DR. STEINBAUER: What possibilities were there regarding the expansion of the economic area?
GLAISE-HORSTENAU: In this connection I can say openly and immediately that all the possibilities always received "no" as an answer. If Austria wanted the Anschluss, the answer was "no." If Austria wanted to call the Hapsburgs back, the answer was "no." If Austria wanted to enter a German customs union in order to expand her economic area, the answer was "no." And when great men like Briand and Tardieu spoke of a Danube federation, we received only cold shoulders from our autarchically minded neighbors. That is the Austrian tragedy.
DR. STEINBAUER: Now a party was formed which took up the Anschluss as the main point of its program. What were the combat methods of this party?
GLAISE-HORSTENAU: In the year 1918 the standard bearer of this Anschluss was no less than the Social Democratic Party led by Otto Bauer who the year before had declared the Anschluss to be the only possibility for the Austrian proletariat. Later the National Socialist Party crowded to the front, though it was not unified, to be sure, until the end of the twenties by unconditional subordination to the leadership of Adolf Hitler.
DR. STEINBAUER: Who was the leader of the NSDAP in Austria at that time?
GLAISE-HORSTENAU: The leaders themselves changed frequently. Hitler, however, sent a land inspector by the name of- what was his name; a Prussian-I cannot think of the name at the moment-who was evicted from the country by Dollfuss in 1933. Habicht-Dr. Habicht is his name.

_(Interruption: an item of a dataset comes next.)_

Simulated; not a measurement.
{"formula": "Ca3Ga3TaSi2O14", "space_group": "P321", "property": "vacancy", "of": {"defect": "Si vacancy", "charge": 0}, "method": {"name": "r²SCAN supercell, relaxed in a fixed cell", "program": "dft", "known_error": "In 25 pure metals the vacancy's energy was 0.3 eV from the measured one on average and up to 1.1 eV off, and five vacancies other than O's in compounds with a gap were 0.2 to 1.1 eV too low; no alloy or metallic compound was checked, and of magnetic compounds only two oxides, whose O vacancies were 0.3 and 0.9 eV too high."}, "notes": ["It is in a supercell of 138 atoms that repeats every 10.0 Å.", "In the compound the chemical potential of Si is at most its element's, and wherever it is lower, the vacancy costs less by as much.", "Only the neutral defect was calculated, though in a crystal with a gap a charged one may cost less.", "The values leave out spin–orbit coupling.", "The remaining notes are on the crystal's structure and ground state.", "In a wide-gap oxide of Ti, V, Nb, Ta, Mo or W, the gap in r²SCAN is typically 0 to 15% below the measured edge of absorption, by our tests."], "caution": "Some of these results are doubtful; see the notes after them.", "values": {"formation_energy_with_its_atom_put_in_its_element_eV": 12.17, "element_as": "Si (space group Fd-3m)", "change_of_net_moment_muB": 0.0}, "structure": {"cell": {"a": 8.105, "c": 4.978}, "sites": [["Ca", "3e", 0.4235, 0, 0], ["Ga", "3f", 0.7448, 0, 0.5], ["Ta", "1a", 0, 0, 0], ["Si", "2d", "1/3", "2/3", 0.5511], ["O", "2d", "1/3", "2/3", 0.2304], ["O", "6g", 0.0846, 0.2252, 0.2361], ["O", "6g", 0.1554, 0.679, 0.6903]], "relaxed_in": "r²SCAN", "starting_structure": "a measured one from the Crystallography Open Database"}, "ground_state": {"method": "r²SCAN", "program": "dft", "energy_above_hull_meV_per_atom": 4, "magnetic_order": "none"}, "notes_on_the_results": {"notes": ["With no atom moved, it would take 18.16 eV in a run without spin, and perhaps far less with spin.", "Relaxing moves the nearest atoms: 4 O by between 0.82 Å inwards and 0.34 Å outwards. That counts only the distance from the site, and the whole move is up to 1.62 Å. The distances that shorten by 0.4 Å or more, to under 3.6 Å, are 1 Ca–O from 2.87 to 2.23 Å, 1 Ca–Ca from 4.19 to 3.55 Å, 2 O–O from 2.73 to 1.44 Å, 1 Ca–Ga from 3.89 to 3.49 Å, 1 Ca–O from 4.53 to 3.00 Å, 1 Ga–O from 2.76 to 2.36 Å and 6 more, which may include new bonds.", "The crystal's gap in r²SCAN is 4.76 eV, and the vacancy leaves 2.0 electrons in it, about 0.6 eV above the valence band, and 4.0 electrons in it, about 1.1 eV above the valence band. Further filled levels lie up to about 0.1 eV above the valence band.", "A learned potential (PET-OMat) gave DFT its first guess. It also pushed the atoms around this vacancy to look for other minima, and the lowest that it reached in that way led DFT to the form that counts. Such a search can miss a still lower one. Five further starting structures for DFT had a new bond or two between the vacancy's anions, or one anion moved into the empty site. Those gave no clearly lower form. Also relaxed: the same site from a starting structure with bonded anions, 0.88 eV higher (its largest move is O's 1.56 Å, its shortest new contact is O–O at 1.40 Å and its highest filled level lies about 1.8 eV above the valence band); the same site from a starting structure with an anion in the empty site, 0.92 eV higher (its largest move is O's 1.71 Å, its shortest new contact is O–O at 1.38 Å and its highest filled level lies about 2.0 eV above the valence band); the same site from the undistorted crystal, 1.53 eV higher (its largest move is O's 2.27 Å, its shortest new contact is O–O at 1.73 Å and its highest filled level lies about 1.0 eV above the valence band)."]}, "run_times": {"this_property": ["The learned potential PET-OMat, relaxations of a supercell with a vacancy (137 atoms, 1 defect position): 4.3 min on 16 vCPUs (AMD EPYC).", "r²SCAN relaxation in a fixed cell, 8 runs (2×2×2 k-mesh): from 91 s (138 atoms, 6 steps) to 5.2 min (137 atoms, 17 steps) on 16 vCPUs, summing to 24 min.", "r²SCAN single point, 16 runs (137 atoms): from 40 s (2×2×2 k-mesh) to 2.1 min (2×2×2 k-mesh, spin-polarised) on 16 vCPUs, summing to 25 min.", "r²SCAN single point, 2 runs (23 atoms): 15 s (48 k-points) and 19 s (72 k-points) on 4 vCPUs (AMD EPYC).", "Together these used 14 vCPU-hours.", "Its runs, timed or not, include those on the perfect crystal, but not any shared ones behind its element's energy."]}}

DR. STEINBAUER: And after him, is it correct that it was Captain Leopold?
GLAISE-HORSTENAU: After him, Captain Leopold rose to the leadership of the Party.
DR. STEINBAUER: And how did the Austrian National Socialists stand with respect to Adolf Hitler?
GLAISE-HORSTENAU: They considered themselves bound by absolute obedience and loyalty.
DR. STEINBAUER: Now the famous Agreement of 11 July 1936 was reached. After this agreement, you met Seyss-Inquart. What did he tell you about his political objectives?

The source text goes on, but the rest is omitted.